By similar arguments, we see that the kernel $A \to A [S^{-1}]$ is the ideal of smooth functions that vanish on an open neighbourhood of $p$. On the other hand, the existence of bump functions implies that every germ of a smooth function at $p$ can be represented by a smooth function defined on all of $M$. Hence, $A [S^{-1}]$ is also isomorphic to the ring of germs of smooth functions at $p$.

Answer 2

If you don't mind assuming some finiteness conditions, there is a very nice characterization:

Theorem: A localization $A\to A[S^{-1}]$ is a quotient by a finitely generated ideal iff there exists a decomposition $A\cong B\times C$ of $A$ as a direct product of rings such that the $B$-coordinate of every element of $S$ is a unit in $B$ and there is some element of $S$ whose $C$-coordinate is $0$, and in this case $A\to A[S^{-1}]$ can be identified with the projection $A\to B$.

In particular, if $A$ is Noetherian, this completely characterizes localizations which are quotients. It also characterizes those quotients (by finitely generated ideals) which are localizations, since a projection $B\times C\to B$ always is a localization (take $S=\{(1,0)\}$). This characterization is in sharp contrast with your example of germs of smooth functions, in which the ideal is not finitely generated, and the ring admits no nontrivial direct product decompositions (assuming the manifold is connected).

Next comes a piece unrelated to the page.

r2SCAN+rVV10 with HSE06 band edges predicts that cubic Au(110)/tetragonal AgInS2(110) (remark: this method failed a lab check: a barrier's change between two metals on one substrate) has a barrier height ΦBn of 0.576 eV and a barrier height ΦBp of 0.878 eV. r2SCAN+rVV10 gives hexagonal LiO(0001)/trigonal SiO2(10-10) a minimum interfacial distance of 1.60 Å.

The (110) surface of Ir3Ni (P4/mmm) (5.7 Å film) was studied in r2SCAN, where its electronic DOS in a window of about ±0.2 eV centered on the Fermi energy equals 1.273 states/eV per atom.
Within r2SCAN, the (10-10) surface of pentacopper silicide (Cu5Si) (P-62m, #189) (thickness t = 7.6 Å) (remark: doubtful) is found to have an electronic DOS in a window of about ±0.2 eV centered on the Fermi energy of 0.372 states/eV per atom.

To prove this theorem, note first that the reverse direction is easy: if such a decomposition $A\cong B\times C$ exists, then it is easy to see that the projection $A\to B$ has the universal property of the localization $A\to A[S^{-1}]$ (any map that inverts $S$ must annihilate all elements of the form $(0,c)\in A$, since $S$ contains an element of the form $(b,0)$).

Conversely, suppose $f:A\to A[S^{-1}]$ is surjective with finitely-generated kernel $I$. For each $i\in I$, there must be some $s\in S$ such that $si=0$. Since $I$ is finitely generated, we can find a single $s\in S$ such that $sI=0$ (choose such an $s$ for each generator and multiply them together). There is some $a\in A$ such that $f(a)=s^{-1}$; now consider the element $e=sa\in A$. Since $f(e)=1$, we have $s(1-e)=0$; that is, $s=s^2a$. Multiplying this equation by $a$, we get that $e=e^2$, so $e$ is idempotent. Letting $B=A/(1-e)$ and $C=A/(e)$, we have a direct product decomposition $A\cong B\times C$.

To complete the proof, it suffices to show that $I=(1-e)$; it follows that $f$ can be identified with the projection $A\to B$, and so the $B$-coordinate of every element of $S$ is a unit, and $s$ is an element of $S$ whose $C$-coordinate is $0$ (since $s(1-e)=0$). Since $f(1-e)=0$, we have $(1-e)\subseteq I$. Conversely, if $i\in I$, then $si=0$, so $ei=sai=0$, so $i=(1-e)i\in (1-e)$.